I did have a particular use case initially, yes. Just a weird little side project I was doing. But then I worked out a neater way of doing it and refactored the code I'd written.

I'll see if I can summarise it and post it here.

The project starts with an sf data frame called msoas_data which is all the MSOAs in England, with their geometries.
After choosing one MSOA as the initial 'seed', I then loop a function (landgrab ) using that seed, which adds on a new layer of all the MSOAs that are touching the seed, then returns the new shape. It's about building a contiguous shape, area by area.
Then keep on doing this until you reach a certain limit (I was using % of population)

Eventually I decided I didn't need or want all the intermediate shapes on the way to the limit after all - I'm happy with it just returning the final shape.
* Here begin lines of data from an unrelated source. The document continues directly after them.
Formula & Space group & System & experimental value & Method & Remark & Result \\
\hline
hexagonal MoMnP₂ & P6₃/mmc, hexagonal & neutral Mn(P) defect, 32 atoms/cell & - & PBEsol+DMFT & - & largest local d moment surviving at long times in the paramagnet 2.226 μB; largest equal-time local magnetic moment of any d shell 2.724 μB \\
hexagonal In₃FeSc₃Ge₂ & P6̄2m, hexagonal & (101̄0) slab, t_film = 18.3 Å & - & HSE06 & - & E_vac − EF 3.4 eV \\
Cu7Zn2 & P-62m & neutral Cu vacancy (12-fold site), 27-atom cell & - & PBEsol+D3(BJ) & - & D(E) averaged from about 0.4 eV below to about 0.4 eV above EF 0.292 states/eV per atom \\
orthorhombic ordered Ga₀.₇₅Al₀.₂₅P & C222₁, orthorhombic & In(Al) defect, 1 out of 8 & - & vdW-DF-C09 & doubtful: it includes the strain energy of another functional's geometry & ΔE_sub 1.0 eV \\
hexagonal delafossite CuScO₂ & - & - & CuScO2 (phase not stated): optical gap = 3.3 eV & DD-PBE0 & - & calculated largest gap near EF 3.728 eV; calculated HOMO-LUMO energy gap ΔEHL 3.728 eV \\
trigonal Al₉Ga₁₄InN₁₅P₉ & P31m, trigonal & - & - & HSE06 & - & D(E) averaged from about 0.4 eV below to about 0.4 eV above EF 0.042 states/eV per atom \\
orthorhombic Zn₆AgPt₅ & Cmmm, orthorhombic & (010) slab, t_film = 18.0 Å & - & HSE06 & - & calculated E_gap 0.0 eV \\
hexagonal Co₇Rh₃ & P6̄m2, hexagonal & - & - & GGA-PBEsol & - & bulk modulus B 245 GPa \\
monoclinic Sn₃InPt₂Sr₂ & Cm, monoclinic & (010) slab, t_film = 11.1 Å & - & r²SCAN+SOC & - & E_vac − EF 3.9 eV \\
monoclinic AuIrTi & C2/m, monoclinic & (100) slab, t_film = 8.7 Å & - & GGA-PBEsol & - & E_vac − EF 4.8 eV \\
tetragonal Sn₆Ru₄Sc & I4̄2m, tetragonal & - & - & BEEF-vdW & - & D(E) averaged from about 0.4 eV below to about 0.4 eV above EF 0.598 states/eV per atom \\
orthorhombic SmSeO₃Cl & Pnma, orthorhombic & (010) slab, t_film = 3.6 Å & - & HLE17 & - & maximum atom-resolved spin moment 5.184 μB \\
YPd2Si2 & - & (100) film, about 8 Å thick, with Ni for the outermost Pd & - & r²SCAN & doubtful & D(E) averaged from about 0.2 eV below to about 0.2 eV above EF 0.522 states/eV per atom \\
tetragonal BiInMg₂ & P4/mmm, tetragonal & P(Bi) defect, 1 out of 8 & - & r²SCAN & - & lattice constant a 4.845 Å; unit-cell parameter c 4.158 Å; average distance from the dopant site to its 12 nearest neighbors 3.114 Å; change in cell volume per atom -2.052 % \\
pyrochlore-type scandium pyrosilicate & - & - & - & r²SCAN & doubtful: two programs disagree under PBEsol & k (193 nm) 0.998 \\
trigonal Mo₂WS₃Se₃ & P3m1, trigonal & - & - & rVV10 & - & calculated largest gap near EF 0.699 eV; calculated HOMO-LUMO energy gap ΔEHL 0.699 eV \\
hexagonal barium ruthenium trioxide & P6₃mc, hexagonal & F(O) defect, x_F = 8.33% & - & r²SCAN & doubtful: the cells may differ in a second way, such as a distortion that only some of them made, so their differences needn't come from the stated change & lattice constant a 5.753 Å; unit-cell parameter c 5.111 Å; change in cell volume per atom -0.003 % \\
monoclinic WTaSi₂C₄ & Cm, monoclinic & - & - & GGA-PBEsol & - & lattice constant a 5.436 Å; b-axis length 3.139 Å; unit-cell parameter c 11.04 Å; density ρ 8.271 g/cm3; average nearest-neighbor distance ⟨dNN⟩ 1.939 Å; mean interatomic distance between tantalum and its 4 nearest neighbouring atoms 2.053 Å \\
Au₃Pt & - & (110) surface slab, ~8 Å thick ({100} of the parent cubic lattice), outermost Au replaced by Ag & - & GGA-PBEsol & - & E_vac − EF 4.7 eV \\
ε-tricobalt nitride & - & As(N) defect, 1 out of 6 & - & GGA-PBEsol & - & ΔE_sub 2.3 eV \\
monoclinic W₃Ta₄Ti₄ & C2/m, monoclinic & - & - & GGA-PBEsol & - & frequency of the lowest Γ-point optical mode (negative values denote imaginary frequencies) 42.81 1/cm \\
tetragonal Co₃Fe & I4/mmm, tetragonal & - & - & PBEsol+DMFT & - & calculated E_gap 0.0 eV \\
HfTiGe2Se8 & I-4 & - & - & HSE06 & doubtful: it includes the strain energy of another functional's geometry & E_form -0.6 eV/atom \\
orthorhombic NiCo₄Fe₃B₄ & Cmm2, orthorhombic & - & - & HSE06 & - & D(E) averaged from about 0.4 eV below to about 0.4 eV above EF 0.227 states/eV per atom; DOS spin polarization near EF -4.43 %; maximum atom-resolved spin moment 2.938 μB \\
ScSbSe & - & (110) surface slab, with a thickness of about 11 Å, orientation given in the ordered crystal's own axes & - & HSE06 & - & D(E) averaged from about 0.2 eV below to about 0.2 eV above EF 0.318 states/eV per atom \\
Hg2ZnCdS4 & Cm & - & - & PET-OMat-S (machine-learned potential) & - & bulk modulus B 54 GPa \\
trigonal Hf₂ScBa₃O₉ & P3̄m1, trigonal & neutral v(Hf) defect, 30 atoms/cell & - & r²SCAN & - & D(E) averaged from about 0.4 eV below to about 0.4 eV above EF 0.959 states/eV per atom \\
orthorhombic Fe₃N₂ & Pnma, orthorhombic & (001) slab, t_film = 11.0 Å & - & GGA-PBEsol & - & surface energy γ 2.1 J/m^2 \\
CaRh2Al2 & P4/nmm & (100) surface, 8.5 Å film & - & LDA & - & E_vac − EF 3.8 eV \\
orthorhombic bismuth vanadium tetraoxide & Pnna, orthorhombic & neutral Oᵢ defect, 48-atom supercell, referenced to the pure elements & - & r²SCAN & - & E_form 1.4 eV \\
Ta3W5C3N5 & Pm & neutral N vacancy (site 1 of 5), 32-atom cell & - & GGA-PBEsol & - & D(E) averaged from about 0.4 eV below to about 0.4 eV above EF 0.466 states/eV per atom \\
tetragonal Ga₃RhSr & I4mm, tetragonal & neutral v(Ga) defect (5-fold site), 25-atom supercell, referenced to the pure elements & - & HSE06 & doubtful: it includes the strain energy of another functional's geometry & E_form 1.5 eV \\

r2SCAN meta-GGA gives orthorhombic NiCo4Si10 (Immm, #71) a formation energy of -0.43 eV/atom. r2SCAN meta-GGA predicts that orthorhombic Ti3Zr3Hf2Si8 (Pmm2, #25) has a formation energy of -0.50 eV/atom.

formula & symmetry & system & functional & remark & result \\
\hline
HfSn2SiO8 & P-1 & - & PBE & doubtful: the cell and its end members may not have kept one structure & energy of mixing ΔE_mix (reference states: Sn3SiO8 and Hf3SiO8, both in space group R-3) -7.859 meV atom⁻¹ \\
LaScAl2O6 & P-3m1, No. 164 & - & HSE06 & - & theoretical band gap 5.07 eV \\
In3Al2GaSe6 & Cm, No. 8 & - & LDA & - & orientationally averaged effective hole mass (harmonic average) 0.291 m_0 \\
L12 Ni3Si(111) & - & 6.0 Å film & PBEsol & - & electron work function 5.03 eV \\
Calculated properties

1. 2H-AlN, (0001) biaxial strain, ε = +2%: GW (G₀W₀@PBE) calculated minimum direct band gap 5.302 eV; vs experiment: unstrained AlN (wurtzite, P63mc): band gap = 6.0 eV (300 K)
2. calcite CaCO3 (space group R-3c), at 10 GPa: PBE calculated minimum direct band gap 5.261 eV
3. antifluorite Na₂S (space group Fm3̄m), +2% (001) biaxial strain, out-of-plane dimension fixed: LDA calculated minimum direct band gap 2.386 eV
4. Al₂InPAs₂ (space group I4̄m2), (001) biaxial strain, ε = +1.5%: GW (G₀W₀@PBE) calculated minimum direct band gap 1.933 eV
5. rock-salt LiCl, pressurized to 4 GPa: HSE03 calculated minimum direct band gap 8.300 eV; vs experiment: LiCl (NaCl structure, Fm-3m) at ambient pressure: band gap = 9.4 eV
6. orthorhombic SiS₂ (space group Ibam), +3.6% [100] uniaxial strain: PBE+D3(BJ) calculated minimum direct band gap 2.896 eV
7. Na3As-type Na₃Sb, +2% (0001) biaxial strain, out-of-plane dimension fixed: PBE0@PBE calculated minimum direct band gap 1.508 eV; vs experiment: unstrained Na3Sb (α, P63/mmc): band gap = 1.1 eV
8. cubic BaF2 (space group Fm-3m), -1.5% uniaxial strain along [110]: HSE06@PBE calculated minimum direct band gap 8.998 eV; vs experiment: unstrained BaF2 (Fm-3m): smallest direct gap = 11.0 eV (far-UV reflectance)
9. ordered AlP₀.₂₅As₀.₇₅ (space group I4̄2m): HSE06@PBE calculated minimum direct band gap 2.117 eV
10. ordered Sn₀.₅Ge₀.₂₅Si₀.₂₅ (space group P4̄m2): B3PW91 calculated minimum direct band gap 1.003 eV
11. rock-salt LiF: PBE calculated minimum direct band gap 9.228 eV; vs experiment: band gap = 13.6 eV (NaCl structure)
12. antifluorite Na₂Te, (001) biaxial strain, ε = -2.4%: GLLB-SC calculated minimum direct band gap 4.566 eV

So I don't need the list that I was asking for in this thread after all.

# get the total population figure for all areas (all of England)
total_population <- sum(msoas_data$population)
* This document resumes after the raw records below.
According to r2SCAN+rVV10, antipolar orthorhombic (Pbca) Hf0.5Zr0.5O2 with Mg on 3.12% of the cation sites and compensating vacancies on 1.56% of the O sites (clamped to the polar phase's (111) plane at +2% biaxial strain, in its own lowest orientation, one quasi-random Zr16Hf15MgO63 cell) has an effective CN of Mg of 5.8, a mean interatomic distance from Mg to its bonded neighbors of 2.154 angstrom, an effective CN of Hf of 6.7, a mean interatomic distance from Hf to its bonded neighbors of 2.142 angstrom, an effective CN of Zr of 6.7 and a mean interatomic distance from Zr to its bonded neighbors of 2.162 angstrom.

At the HSE06-D3//r2SCAN+rVV10 level, SF6 adsorbed on Si(100)-(2×1), with one H on each dimer atom (coverage 0.85 per nm², reacted: split into SF4 (unbound) and 2 × F (on Si), 2 S-F bonds opened) (remark: not checked against measurements; other products may be lower) shows a reactive adsorption energy relative to the gas-phase molecule (negative = exothermic) of -3.54 eV.

According to transition-state theory on r2SCAN+rVV10, the reaction Si-O + NH3 → Si-NH2 + H-O of one molecule with one Si-O bond in bond-switch-generated a-SiO2 of normal density (a single 1.64 Å bond, picked for its low product energy, between the attacked Si (bound to 4 O) and the leaving O (bound to 2 Si, bond angle 143°)) (remark: not checked against measurements; the glass is a bond-switching model; rough, as the saddle's unstable mode wasn't resolved; no tunnelling or back reaction) has a log10 prefactor (s⁻¹, incl. ZPE term, 25 °C) of 10.1, a log10 of the rate constant in s⁻¹ from the pre-reaction complex at 400 °C of 1.7, a log10(r/s⁻¹) for the per-bond rate r at 400 °C and an equilibrium gas pressure of 1 bar of -1.0, a log10 prefactor (s⁻¹, incl. ZPE term, 400 °C) of 10.1, a log10 of the rate constant in s⁻¹ from the pre-reaction complex at 900 °C of 5.2 and a log10(r/s⁻¹) for the per-bond rate r at 900 °C and an equilibrium gas pressure of 1 bar of 1.6.

According to PBE0-D3(BJ)/SMD//B3LYP-D4, the aqueous Si(OH)3-C(SiH3)3 + HF2⁻ reaction (Si-C bond broken, SiC or SiCO cluster model) (3 additional explicit water molecules, 1 M etchant, associative mechanism) (remark: this method missed its lab check) has a reactant-complex free energy at 25 °C, referenced to the free reactants of 3.4 kJ mol⁻¹, a ΔG of TS1 for Si-F bond formation at 25 °C with respect to the separate reactants of 60.3 kJ mol⁻¹, a ΔG(INT1, adduct) at 25 °C relative to separated reactants of 37.3 kJ mol⁻¹, a Gibbs energy of the second transition state relative to the separated reactants (Si-C breaks, 25 °C) of 81.8 kJ/mol, a G_rel of intermediate 2 after bond scission and attachment of a new group to the center (25 °C, reference: separated reactants) of 50.5 kJ mol⁻¹ and a ΔG of the product complex vs. separated reactants (25 °C) of -72.9 kJ mol⁻¹.

At the r2SCAN level, 2D SnS (monolayer, SnS prototype) (under +4% biaxial strain, homogeneous polarization switching with fixed lattice constants) (remark: not checked against measurements) shows a switching barrier E_b of 235.14 meV per 4-atom cell.

According to LAK on r2SCAN geometries, a Ga atom (bonded to 4 O at 1.78 to 1.92 Å) in a-InGaZnO4 model prepared by cooling at 270 K/ps (non-defective cell, melt-quench realization 1) (remark: such values missed their lab check; a learned potential made the glass; the sign means little, as η is near 1) has a ⁷¹Ga NMR quadrupolar coupling parameter C_Q of -18.3 MHz.

According to rev-vdW-DF2//r2SCAN+rVV10, the reaction [C4H9N]H* + Ru(EtCp)2 → [C4H9N]Ru(EtCp)* + EtCpH (Ru(EtCp)2 = bis(ethylcyclopentadienyl)ruthenium) at a full inhibitor layer of butylamine (bound by BuNH2 → C4H10N* + ½ H2; 2.5 per nm²) on clean Ru(0001) (A = 1.57 nm² per cell) (remark: not checked against measurements) has a reaction energy to the adsorbed products, relative to the separated reactants of 1.22 eV.

At the RPBE//rev-vdW-DF2 level, TaI5* + SiCl3* -> TaI4* + SiCl3I* on Si-terminated TaSi2 (10-12) (remark: this method puts whole depositions too far uphill) shows a ΔE_r (each adsorbed species calculated separately) of -0.33 eV.

At the a mean-field microkinetic model on rev-vdW-DF2 (worse than guessing on published processes) level, thermal ALD of NiSi on Ni/Si-terminated NiSi(111) from Ni(CH2CHCH2)Cp, then SiH4, then H2 (doses: 10 Pa for 2 s then 100 Pa for 10 s then 100 Pa for 10 s, with 5 s purges) (remark: this model missed its lab check; the model has no sink for the precursor's carbon, so any that stays limits growth; no growth of NiSi, with solid SiC favoured; that may be false, as this functional puts deposition too far uphill) shows a net Ni growth per cycle at 400 °C of 0.083 atoms/nm² and a net Si growth per cycle at 400 °C of 0.17 atoms/nm².

According to transition-state theory on optB88-vdW//r2SCAN+rVV10 (no better than guessing on published processes), the initial uptake of tricarbonyl(trimethylenemethane)ruthenium after the inhibitor acetic acid (100 Pa; a full layer wherever it stays) on bare Ru(0001) vs. a-TiO2 (4.1 OH/nm²) (precursor pressure of 10 Pa) (remark: r2SCAN+rVV10 missed its lab check on sticking probabilities; first steps on ideal surfaces, not a film's selectivity; one patch of a glass that a learned potential made; this approach missed its lab check on selectivity; uptake on Ru(0001) is rough; uptake on TiO2 may be too high) has a lg of the substrate-to-substrate uptake rate ratio, Ru(0001) divided by TiO2, T = 150 °C of -10.1, a lg of the substrate-to-substrate uptake rate ratio, Ru(0001) divided by TiO2, T = 250 °C of -8.3 and a lg of the substrate-to-substrate uptake rate ratio, Ru(0001) divided by TiO2, T = 350 °C of -7.0.

At the r2SCAN ΔSCF level, the point defect Sb_Ga in β-gallium sesquioxide (space group C2/m) (charge +2, on the Ga site with 6 O at 1.94 to 2.07 Å, atom: O with 2 Ga at 1.89 to 2.03 Å and 1 Sb at 1.97 Å, 2.0 Å from the defect) (remark: such values missed their lab check) shows an oxygen 1s core-electron binding energy minus its value at the same site in the defect-free lattice of 1.57 eV, an O 1s binding energy minus its site-averaged value in the defect-free lattice of 1.35 eV, an initial-state component of the oxygen 1s XPS chemical shift, referenced to the same crystallographic site in the defect-free host of 1.67 eV and a final-state term of the O 1s CLS (referenced to the equivalent site in the defect-free bulk) of -0.10 eV.

According to LC-ωPBE-D3(BJ)/SMD//B3LYP-D4, CH3C(O)OOH + SiF2(OH)(SiH3) → CH3COOH + SiF2(OH)(OSiH3) (in water) (un-ionized molecules at 1 M in pure water, without explicit solvation) (remark: checked against only a few measurements) has a free energy of reaction ΔG_r (T = 25 °C) of -531.3 kJ mol⁻¹.

According to HSE06 (partly with r2SCAN force constants) + T-matrix and Boltzmann transport, La on Al's site in zinc-blende AlAs (space group F-43m) (neutral, 1e20 defects/cm³) (remark: the same calculation in r2SCAN missed its lab check; from a small supercell, whose images affect the defect strongly) has a ⟨τ_ph-def⁻¹⟩ at 0.5 THz (mass difference only) of 0.038 ns⁻¹, a ⟨τ_ph-def⁻¹⟩ at 1 THz (mass difference only) of 0.86 ns⁻¹, a ⟨τ_ph-def⁻¹⟩ at 1.5 THz (mass difference only) of 9.4 ns⁻¹, a ⟨τ_ph-def⁻¹⟩ at 2 THz (mass difference only) of 100 ns⁻¹, a ⟨τ_ph-def⁻¹⟩ at 3 THz (mass difference only) of 44 ns⁻¹ and a ⟨τ_ph-def⁻¹⟩ at 4 THz (mass difference only) of 34 ns⁻¹.

According to ωB97M-V//r2SCAN+rVV10, Mo(CO)6 adsorbed on a full inhibitor layer of CF3COOH (bound by CF3COOH + NH2* → C2O2F3* + NH3; 3.4 per nm²) on a-Si3N4 with 4.3 NH2/nm² and 4.3 NH/nm² (A = 1.16 nm² per cell) (remark: not checked against measurements; one patch of a glass that a learned potential made; the slab has a lower form) has an adsorption energy of the intact molecule, negative when bound of -0.70 eV.

According to r2SCAN+rVV10, wurtzite GaN doped with 41.7% Gd on the cation sites (stress-free, Ga28Gd20N48 SQS supercell, one configuration) (remark: not checked against measurements) has a kt2 (electromechanical coupling) of 9.5 %.

According to r2SCAN+rVV10, atomic Cl on the hydroxylated (001) face of monoclinic HfO2, 7.6 bridging OH per nm² (coverage of 0.95 nm⁻²) has an adsorbate net charge from Bader analysis of -0.46 e, an adsorbate-induced shift of the vacuum level of 0.18 eV and an absolute value of the Hirshfeld magnetic moment on the adsorbate of 0.37 μ_B.

According to r2SCAN, an O atom (bonded to 3 In and 1 Ga; to 2 In and 1 Ga without the defect; 2.71 Å from the defect) at interstitial H (charge -1; as H on metal; nearest metals In at 1.9 Å, In at 2.0 Å, Ga at 2.8 Å, Ga at 3.0 Å and In at 3.3 Å) in amorphous InGaZnO_x (In/Ga/Zn molar ratio 2/2/1) (remark: not checked against measurements; a learned potential made the glass; usually not the lowest form at this charge; without the cell's charged background, about 0.2 eV higher per unit of positive charge; with the core hole its sign may differ) has an O 1s BE shift (initial state only) vs. mean O BE of the defect-free film of 0.03 eV and an initial-state oxygen 1s core-electron binding energy minus that of the same atom without the defect of -0.03 eV.

At the r2SCAN level, polar orthorhombic (Pca21) HfO2 with Zr on 75% of the cation sites (no applied stress, one quasirandom Zr24Hf8O64 supercell, single-domain homogeneous reversal, Pbcm-mediated, O crossing from one side of the cation planes to the other) (remark: not checked against measurements) shows a polarization reversal barrier of 151.7 meV per formula unit, an end-point energy difference of the switching path (final minus initial) at fixed dopant arrangement of 0.0 meV per formula unit and a spontaneous polarization P_s (half the switched charge along c) of 68.1 μC cm⁻².

At the r2SCAN+rVV10 level, a free-standing (100) film of 8 cation layers cut from polar orthorhombic (Pca21) ZrO2 (polar axis c, in-plane lattice relaxed, with areas as cut, bare) (remark: not checked against measurements; the film left that phase as it relaxed, and what it became depends on the search) shows a slab energy in excess of the bulk crystal divided by the total area of both surfaces of 1.439 J m-2, an E_rel (reference: bulk monoclinic P21/c) of 323.8 meV per cation and an absolute value of the vacuum-level discontinuity across the film of 0.00 eV.

At the HSE06 level, substitutional Hf on the Ti site in freestanding TiS3 monolayer (remark: such sites, shapes and spins missed their lab check) shows a net spin polarization N_↑ − N_↓ in the 0 charge state of 0.0 μ_B, a minimum Hf–S distance for defect charge 0 of 2.54 angstrom and an atomic charge of Hf by Bader partitioning, total charge 0 of 2.20 e.

According to r2SCAN, 3C-SiC:Te (F-43m, [Te] = 3.0×10²¹ cm⁻³, 6.25% of Si sites) (periodic neutral impurities, r2SCAN lattice of the undoped host, spin-orbit coupling neglected) (remark: the same calculation in HSE06 missed its lab check) has a m*_opt (electrons) of 0.490 m_0 and an unscreened Drude plasma energy of 4.13 eV.

According to r2SCAN+rVV10, a single Ru adatom on a single pseudomorphic layer of Mo on Ta(110) (remark: this method missed its lab check on metal adatoms; the added element's arrangement is assumed) has an adatom adsorption energy E_ads (gas-phase atom as zero, negative if bound) of -6.106 eV.

According to r2SCAN, a Zn atom (bonded to 4 O and 1 H; to 4 O without the defect; 1.88 Å from the defect) at an O vacancy holding one H (charge +1; as H on metal; the missing O was bonded to 2 Ga and 1 Zn; nearest metals Ga at 1.8 Å, Zn at 2.0 Å, Ga at 2.5 Å, Zn at 3.1 Å and Ga at 3.3 Å) in amorphous Ga-Zn mixed oxide with a molar Ga-to-Zn ratio of 2:1 (remark: not checked against measurements; a learned potential made the glass; without the cell's charged background, about 0.2 eV higher per unit of positive charge; with the core hole its sign may differ) has a Zn 1s BE shift (initial state only) vs. mean Zn BE of the defect-free film of 0.17 eV and an initial-state zinc 1s core-electron binding energy minus that of the same atom without the defect of 0.57 eV.

According to CCSD(T)//PBE0-D3(BJ), the gas-phase reaction Ti(OMe)3(OiPr) → Ti(OMe)3 + OiPr (remark: not checked against measurements) has a BDE_298 of 410.1 kJ mol⁻¹.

# function to get the population of intermediate area blocks
pop_report <- function(x) {
  x %>%
    sf::st_drop_geometry() %>%
    summarise(sum(population)) %>%
    pull()
}

# use st_touches to pull adjacent areas out ---------------------------

landgrab <- function(seed) {

  remainder <- msoas_data %>%
    filter(!msoa11cd %in% seed$msoa11cd)

  new_index <- sf::st_touches(seed, remainder) %>%
    unlist() %>%
    unique() %>%
    sample() # randomise so that initial shape irregularities are not amplified

  if (length(new_index) == 0) {
    break
  }

  else {
    new_layer <- remainder %>%
      slice(new_index)

    sf:::rbind.sf(seed, new_layer)
  }
}

# a function to build and return the block ---------------------------------------

build_block <- function(seed, fraction) {

  pop <- pop_report(seed)

  while (pop < (total_population*fraction)) {

    seed <- landgrab(seed)
    pop <- pop_report(seed)

  }
  seed
}

# Olympic Park & Mill Meads, Newham
pop_seed <- msoas_data %>%
  arrange(desc(population)) %>%
  slice(1)

twenty_percent <- build_block(pop_seed, 0.2)

nirgrahamuk · July 8, 2020, 10:29am

that's pretty neat !

francisbarton · July 8, 2020, 10:38am

Thanks! Just interested in producing some maps about how unevenly distributed population is, and also interested in what difference it makes which seed area you start with.

Someone had done something similar recently for the US states and I wondered how easy it would be to do for England.

system · July 15, 2020, 10:38am

This topic was automatically closed 7 days after the last reply. New replies are no longer allowed.